WORK REQUEST =>
Check the guide on audience data hygiene below against these three statements. For each one, please answer yes if it agrees with the guide or no if it does not, and quote the guide's deciding words exactly.
(a) Formatting should be cleaned up after hashing.
(b) Email-only lists typically get lower platform match rates than uploads that combine email and phone.
(c) Teams that enforce deduplication before upload commonly remove more than 30% of rows.

PASSAGE =>
===============
Audience performance doesn’t just depend on creative or bidding. It starts with the quality of the identifiers you upload. Inconsistent formatting, sloppy hashing, and duplicate records silently depress match rates and inflate frequency. This guide explains the core concepts and gives you checklists and templates you can run inside LeadEnforce.
Why Hygiene Matters (Numbers to Know)
-
Formatting errors (country codes, casing, punctuation) can cut match rates by 10–25% on the same file.
-
Teams that enforce pre‑upload deduplication commonly remove 8–18% of rows as repeats, bots, or stale contacts—reducing wasted impressions and skewed frequency.
-
Maintaining a ≤ 2% invalid‑record rate (bounces, malformed fields) correlates with 5–12% lower CPMs on prospecting due to cleaner seeds.
-
Multi‑identifier uploads (email + phone) typically yield +8–20 percentage‑points higher platform match rates than email‑only lists.
Your audience is only as good as your preprocessing. Hygiene is a performance feature, not paperwork.
Identifier Formatting Standards
Clean formatting ensures platforms can normalize and match your data. Apply the following before hashing.
Emails
-
Trim leading/trailing spaces.
-
Lowercase entire address.
-
Collapse dots only where appropriate (do not alter local parts unless policy requires it).
===============
ENTRIES SUPPLIED =>
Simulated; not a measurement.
{"formula": "LaMg2Ni3", "space_group": "P6/mmm", "property": "relaxed structure and formation energy", "method": {"name": "r²SCAN", "program": "dft", "known_error": "On alloys and other crystals with few anions or none in our tests, it missed measured formation enthalpies by 0.05 eV per atom and volumes by 1.5% on average. Its competing phases and elements may have used any of our builds. Put on one zero, their energies agreed within 0.13 meV per atom in nine of ten, but about one magnetic run in fifty ended in another state."}, "notes": ["A learned potential took the relaxation's first steps, and DFT finished it. No distortion of lower symmetry was looked for, except any that an order of spins or orbitals brings, so the crystal may be unstable against one.", "The hull is built from a list of measured and predicted phases of these elements, in the same method. Most of those were relaxed by a learned potential and then loosely by DFT, which in a few left the potential's cell as it was.", "In our tests the cohesive energies of 22 transition metals missed by 0.4 eV per atom on average, and a compound carries its elements' errors in proportion.", "The states at the Fermi level are averaged over about 0.1 eV.", "The formation energy is relative to double hcp La, hcp Mg and ferromagnetic fcc Ni.", "Our list of phases has no other structure of this formula, so none was compared."], "structure": {"cell": {"a": 5.303, "c": 4.408}, "sites": [["La", "1a", 0, 0, 0], ["Mg", "2d", "1/3", "2/3", 0.5], ["Ni", "3f", 0.5, 0, 0]], "relaxed_in": "r²SCAN", "before_relaxation": {"source": "a guess, made by putting other elements into another crystal's structure, and relaxing or resizing it with learned potentials", "space_group": "P6/mmm", "cell": {"a": 5.292, "c": 4.366}, "sites": [["La", "1a", 0, 0, 0], ["Mg", "2d", "1/3", "2/3", 0.5], ["Ni", "3f", 0.5, 0, 0]]}}, "values": {"formation_energy_eV_per_atom": -0.221, "energy_above_hull_meV_per_atom": 0, "cohesive_energy_eV_per_atom": 3.77, "band_gap_eV": 0.0, "states_at_fermi_level_per_eV_per_atom": 0.4, "unenhanced_sommerfeld_coefficient_mJ_per_K2_per_mol_of_atoms": 0.95, "density_g_per_cm3": 5.62, "volume_Å3_per_atom": 17.89, "magnetic_order": "none", "dimensions_of_bonding": 3, "is_polar": false, "nearest_neighbours_Å": {"La–Ni": 2.65, "Mg–Ni": 2.68}, "neighbours": {"La": "6 Ni at 2.65 Å", "Mg": "6 Ni at 2.68 Å and 3 Mg at 3.06 Å", "Ni": "2 La at 2.65 Å, 4 Ni at 2.65 Å and 4 Mg at 2.68 Å"}, "shortest_distances_of_other_pairs_Å": {"La–Mg": 3.77}, "lowest_mixture_of_other_formulas": [{"formula": "LaMgNi4", "space_group": "F-43m", "share_of_atoms": 0.571, "formation_energy_eV_per_atom": -0.241, "structure_is_from": "the Materials Project"}, {"formula": "LaMg2Ni", "space_group": "Cmcm", "share_of_atoms": 0.286, "formation_energy_eV_per_atom": -0.208, "structure_is_from": "the Materials Project"}, {"formula": "Mg2Ni", "space_group": "P6_222", "share_of_atoms": 0.143, "formation_energy_eV_per_atom": -0.123, "structure_is_from": "the Materials Project"}], "energy_above_that_mixture_meV_per_atom": -6}, "notes_on_the_results": {"notes": ["The relaxed crystal is itself among the listed phases, one built by analogy with a form of LaNi₃Zn₂.", "No lower state came from starting with parallel spins."]}, "run_times": {"relaxation_and_ground_state": ["The learned potential PET-OMat, first guess at the structure, which DFT may not use (6 atoms): 11 s on 4 vCPUs (AMD EPYC).", "r²SCAN single point, 5 runs (6 atoms): from 8 s (392 k-points, light settings) to 15 s (1,100 k-points) on 4 vCPUs (AMD EPYC), summing to 64 s.", "r²SCAN relaxation (6 atoms, 441 k-points, 4 steps): 14 s on 4 vCPUs (AMD EPYC).", "r²SCAN single point with band energies (6 atoms, 576 k-points, bands at 182 k-points): 16 s on 4 vCPUs (AMD EPYC).", "Together these used 7.0 vCPU-minutes."]}}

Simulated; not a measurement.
{"formula": "TlPSe2S", "space_group": "Immm", "property": "electric field gradients and quadrupole couplings", "method": {"name": "r²SCAN+rVV10", "program": "dft", "known_error": "In our tests on 74 crystals, 83 quadrupole couplings of various elements lay typically 10% from the measured ones, and within 25% four times in five, though small ones can be far off."}, "notes": ["The gradients are for atoms at rest. Vzz is the tensor's principal value of largest size. A coupling is the size of eQVzz/h, for the isotope's tabulated quadrupole moment Q (Stone, IAEA, INDC(NDS)-0833, 2021).", "Spin–orbit coupling is left out, which can move the gradients at and beside Tl. In our tests it moved some heavy elements' by next to nothing, and Bi's in Bi₂Se₃ by over half.", "We haven't compared a gradient at Tl with measurement, so the known error doesn't cover it.", "The remaining notes are on the crystal's structure and ground state.", "The gap in r²SCAN+rVV10 is typically 20 to 30% too narrow, by our tests."], "values": {"sites": {"Tl": {"Vzz_1e21_V_per_m2": -1.49, "asymmetry": 0.09}, "P": {"Vzz_1e21_V_per_m2": -3.93, "asymmetry": 0.56}, "Se": {"Vzz_1e21_V_per_m2": 44.7, "asymmetry": 0.07}, "S": {"Vzz_1e21_V_per_m2": -19.9, "asymmetry": 0.68, "Vzz_axis": "along a", "isotope": "33S", "quadrupole_coupling_size_MHz": 33.4, "highest_NQR_line_MHz": 17.9}}}, "structure": {"cell": {"a": 7.133, "b": 8.004, "c": 9.205}, "sites": [["Tl", "4g", 0, 0.2636, 0], ["P", "4i", 0, 0, 0.3395], ["Se", "8m", 0.2532, 0, 0.2162], ["S", "4h", 0, 0.1943, 0.5]], "relaxed_in": "r²SCAN+rVV10", "starting_structure": "a calculated one, made by putting other elements into a structure from the Materials Project or the Crystallography Open Database and relaxing it with the learned potential PET-OMat"}, "ground_state": {"method": "r²SCAN+rVV10", "program": "dft", "energy_above_hull_meV_per_atom": 7, "magnetic_order": "none"}, "notes_on_the_results": {"notes": ["By Löwdin's projections, S's p orbital along the axis of Vzz holds 1.79 electrons, and the two across it 1.27 each on average. These counts move charge from anions to cations, so they compare only between sites with like neighbours, and to about 0.03 electron. In our tests such counts followed large changes of a gradient, but not always those of about 10%."]}, "run_times": {"this_property": ["r²SCAN+rVV10 single point with electric field gradients (10 atoms, 144 k-points): 17 s on 4 vCPUs (Intel Xeon).", "r²SCAN+rVV10 single point (10 atoms, 144 k-points): 29 s on 4 vCPUs (Intel Xeon).", "Together these used 3.1 vCPU-minutes."]}}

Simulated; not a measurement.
{"formula": "Sc3Au4Si2", "space_group": "C2/m", "property": "orbital make-up of the electronic states", "method": {"name": "r²SCAN, with Löwdin's projections of the states", "program": "our DFT code", "known_error": "In our tests on 61 crystals, our DFT code and VASP agreed within 0.05 eV on a centre and 1 point on a share nine times in ten, but another choice of orbitals often changes a share by 10 to 60% of itself, and typically moves a centre by 0.1 eV, or by 0.3 for an early metal's d and 0.7 for a metal's p."}, "notes": ["Our DFT code projects the states on free atoms' orbitals, made orthogonal by Löwdin's method, and our own script averages over energy, so counts and shares are approximate.", "A shell's centre is the mean energy of the middle 80% of its filled states, over all its element's atoms, and its marks are the means around their 10% and 90% points. Its count includes its share of the bonds, so a formally empty shell has one too.", "Energies are from the Fermi level, and states are counted down to −12 eV, or −17 for Sc 3d and Si 3p. A shell may have gaps between its marks, so its centre is a mean and needn't be a level. Weight in a distant band can pull a mark far out, and the centre too.", "Densities of states are of both spins, and are converged to about 5%, except beside narrow peaks and in dips. Those at the Fermi level are averaged over about 0.1 eV, so beside a steep edge they take in its tail.", "The rest of the states lies in shells that aren't named, such as most elements' outer s, or in no orbital, as between the atoms. Most metals' empty p shells aren't projected on, so their neighbours' counts and shares take in part of that weight.", "The d shell of Sc is wide enough to take in part of the neighbours' states, so its weight in the filled states and at the Fermi level can be too high.", "These states are calculated without spin–orbit coupling, which would split Au 5d."], "structure": {"cell": {"a": 10.052, "b": 4.338, "c": 8.346, "beta": 116.2}, "sites": [["Sc", "2a", 0, 0, 0], ["Sc", "4i", 0.344, 0, 0.3194], ["Au", "4i", 0.0871, 0, 0.4086], ["Au", "4i", 0.2991, 0, 0.9449], ["Si", "4i", 0.3816, 0, 0.7122]], "relaxed_in": "r²SCAN", "starting_structure": "a calculated one from the Alexandria database"}, "values": {"filled_shells": {"Sc 3d": {"electrons_per_atom": 1.9, "centre_eV": -2.54, "lower_mark_eV": -6.7, "upper_mark_eV": -0.3}, "Au 5d": {"electrons_per_atom": 9.6, "centre_eV": -5.52, "lower_mark_eV": -6.8, "upper_mark_eV": -3.9}, "Si 3p": {"electrons_per_atom": 3.4, "centre_eV": -3.7, "lower_mark_eV": -7.1, "upper_mark_eV": -0.8}}, "states_at_the_fermi_level_per_eV_per_atom": 0.38, "mean_states_per_eV_per_atom_in_ranges_from_the_fermi_level": {"−1.5 to 0 eV": 0.42, "−0.3 to 0 eV": 0.35, "0 to 0.3 eV": 0.46, "0 to 1.5 eV": 0.6}, "shares_at_the_fermi_level_percent": {"Sc 3d": 59, "Si 3p": 14, "Au 5d": 9, "the rest": 18}, "states_at_the_fermi_level_per_eV_per_atom_of_its_element": {"Sc 3d": 0.67, "Au 5d": 0.076, "Si 3p": 0.24}}, "ground_state": {"method": "r²SCAN", "program": "our DFT code", "energy_above_hull_meV_per_atom": 82, "magnetic_order": "none"}, "notes_on_the_results": {"notes": ["Within 1.5 eV of the Fermi level the density of states, per eV and atom and averaged over about 0.1 eV, is highest (0.91) at the upper end of that range. Within 1.5 eV of the Fermi level it is lowest (0.35) at −0.15 eV."]}, "run_times": {"this_property": ["Our DFT code, r²SCAN single point with density of states (9 atoms, 10×10×10 k-mesh, 17×17×17 k-mesh for the density of states): 56 s on 16 vCPUs (AMD EPYC)."]}}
===============
EXERCISE RESPONSE =>
(a) No: "Apply the following before hashing."
(b) Yes: "Multi‑identifier uploads (email + phone) typically yield +8–20 percentage‑points higher platform match rates than email‑only lists."
(c) No: "Teams that enforce pre‑upload deduplication commonly remove 8–18% of rows"